Bob Elliston, president of Turfway Park in Northern Kentucky, told how on-track handle at his track has plummeted from $150 million in 1995 to $86.2 million in 2000. Purses are down 26% since 1996, he said, because simulcasting revenue hasn't kept pace with revenue generated from live dollars.

Elliston said that in 1995, before riverboat gambling in Indiana, and full-card simulcasting in Ohio, Turfway claimed 71.5% of the gaming share in its market. In 2000, that percentage dropped to 1.15%, he said.

"We're losing money, and the competition is only going to get worse," Elliston said. "As developable property in our region goes away, that 197 acres (on which the track sits) will go up in value. If things don't change, the value of our acreage will be worth more for development than it is for critical racing dates on our circuit."

Both Waldrop and Elliston discussed the effect competition from racetracks with alternative gaming has had on the Kentucky product. They both singled out Mountaineer Park, the West Virginia track that has actively targeted Kentucky horsemen with its fattened purse structure, particularly in the claiming ranks.

Turfway, which runs most of its 115 dates in the winter, has been hit particularly hard.

"What's on the mind of a trainer whose owner is asking him, 'Why are you running at Turfway Park when you can face half the competition for double the money at Mountaineer?' " Elliston said.
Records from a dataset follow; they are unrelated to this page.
DFT results

Crystal	Space group	Case	Functional	Remark	Configurational energy (P-6m2 ordering taken as zero) [meV/atom]
AgAuIn4	Pmma, #51	-	r²SCAN	doubtful: the cells may differ in a second way, such as a distortion that only some of them made, so their differences needn't come from the stated change	-3.583
Ni3In2Bi	P6/mmm, #191	ordered, space group P6/mmm, 33% unlike pairs	HSE	doubtful: it includes the strain energy of another functional's geometry	26.74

formula	symmetry	case	theory	remark	theoretical bandgap energy [eV]	measured
ordered Si0.5Ge0.5	No. 8	(001)-plane biaxial strain: +3%, cell clamped out of plane	GGA-PBE	doubtful: the gap is so narrow that the bands may be crossed or inverted	0.14	Si0.5Ge0.5 (alloy, amorphous): optical gap 1.45 eV (film, hydrogenated a-Si,Ge:H, about 50 at.% Ge, glow discharge, Tauc plot)
ordered Sn0.5Ge0.5Se	No. 31	-	DFT-LDA	-	0.39	-
CsKTeCl6	No. 216	+1.5% equibiaxial strain in (111)	HSE	-	3.53	-
MnZn2O3 (manganese zinc oxide)	No. 8	-	DFT-LDA	-	0.00	-
Ca3Mn2O8 (calcium manganese oxide)	No. 166	-	SCAN	-	1.68	-
HfWO5	Pmn21	+1% biaxial strain in the (010) plane	GGA-PBE	-	0.59	-
CoAsP	No. 4	-3.6% equibiaxial strain in (001)	GW (G0W0 from PBE)	-	0.76	-
InGa4AlN6 (indium gallium aluminum nitride)	No. 156	under uniaxial strain of -3% in the [0001] direction	PBE0@PBE	-	3.13	-
WPCl	-	sheet	HSE	-	1.59	-
cubic ZrO2	Fm-3m	at 3 GPa	GGA-PBE	-	3.34	ZrO2 (cubic fluorite, Fm-3m) at ambient pressure: band gap 5.8 eV (indirect)
GaPN2O	Cm	-3% biaxial strain in the (001) plane	HSE06@PBE	-	5.66	-
wurtzite CdO	-	-	HSEsol	-	0.97	CdO (phase not stated): band gap 0.84 eV (100 K, indirect, thermoreflectance)
ordered Ga0.5Al0.5N	No. 156	under uniaxial strain of +2% in the [1-100] direction	GGA-PBE	-	2.47	-
NiAuSn8 intermetallic	No. 21	under uniaxial strain of +1.5% in the [001] direction	vdW-DF2	-	0.00	-
GeHfO4	No. 186	-	GW (G0W0 from PBE)	-	6.93	-
Ta2VN3 (tantalum vanadium nitride)	No. 174	-	r²SCAN+rVV10	-	0.00	-
LiAg3O2 (lithium silver oxide)	No. 224	-	r²SCAN	-	0.00	-
In4SbAlN6	P3m1	on the lattice of In4GaAlN6	HSE	-	0.00	-
Al3Sb2P	No. 36	-	HSE06@PBE	-	1.87	-
GeSi2N4	No. 6	-2.4% equibiaxial strain in (100)	GFN1-xTB (tight binding)	-	4.03	-
ordered AlP0.5As0.5	No. 31	+1.6% equibiaxial strain in (001)	HSE	-	2.30	-
TiVWN3	P3m1	-	GGA-PBE	-	0.00	-
MgSiN2	No. 156	-	GW (G0W0 from PBE)	-	2.94	MgSiN2 (wurtzite-type superstructure, orthorhombic, Pna21): band gap 5.6 eV (powder, X-ray absorption and emission spectroscopy)
ordered SnS0.375Se0.375Te0.25	No. 6	under uniaxial strain of +1.5% in the [100] direction	HSE06@PBE	doubtful: the k-points may have missed a band edge, or a crossing of bands	0.73	-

One owner, Larue Simpson, attended Tuesday's hearing. He said the problem is that racetracks haven't been on the same page when it comes to alternative forms of gaming. He said he planned to ship a horse to Mountaineer next week because of the purse structure.

"I hope this is the last stage of you getting off your butts and doing what needs to be done-putting in alternative forms of gaming at racetracks," Simpson told the 60 or so members of the audience.

After the meeting, Elliston and Keeneland president Nick Nicholson wouldn't comment on whether in fact the tracks are on the same page, or whether they even intend to pursue gaming. Rep. Jim Callahan, whose district includes Turfway, told tracks officials they need a game plan before the legislative session begins next January. He called the track's financial situations "an eye-opener," and said many legislators would be surprised to hear about it.

The hearing, the first of three scheduled for this summer, began with an update by David Switzer, executive director of the Kentucky Thoroughbred Association, on mare reproductive loss syndrome. The ramifications may not be known for years, but in the meantime, the industry is looking for financial assistance.

Switzer and Nicholson both said there is no way to gauge the long-term damage done by the foal-loss crisis. Switzer did throw out some numbers a legislator may understand-a $1.5-million to $2-million loss in sales taxes for the state.

"Success in the past is not a guarantee of survival in the future, and we've learned in brutal terms this spring how fragile this business can be," Nicholson said. "This is not a time for complacency. It's a time for us to be serious, diligent, and cognizant of the fact our future isn't guaranteed."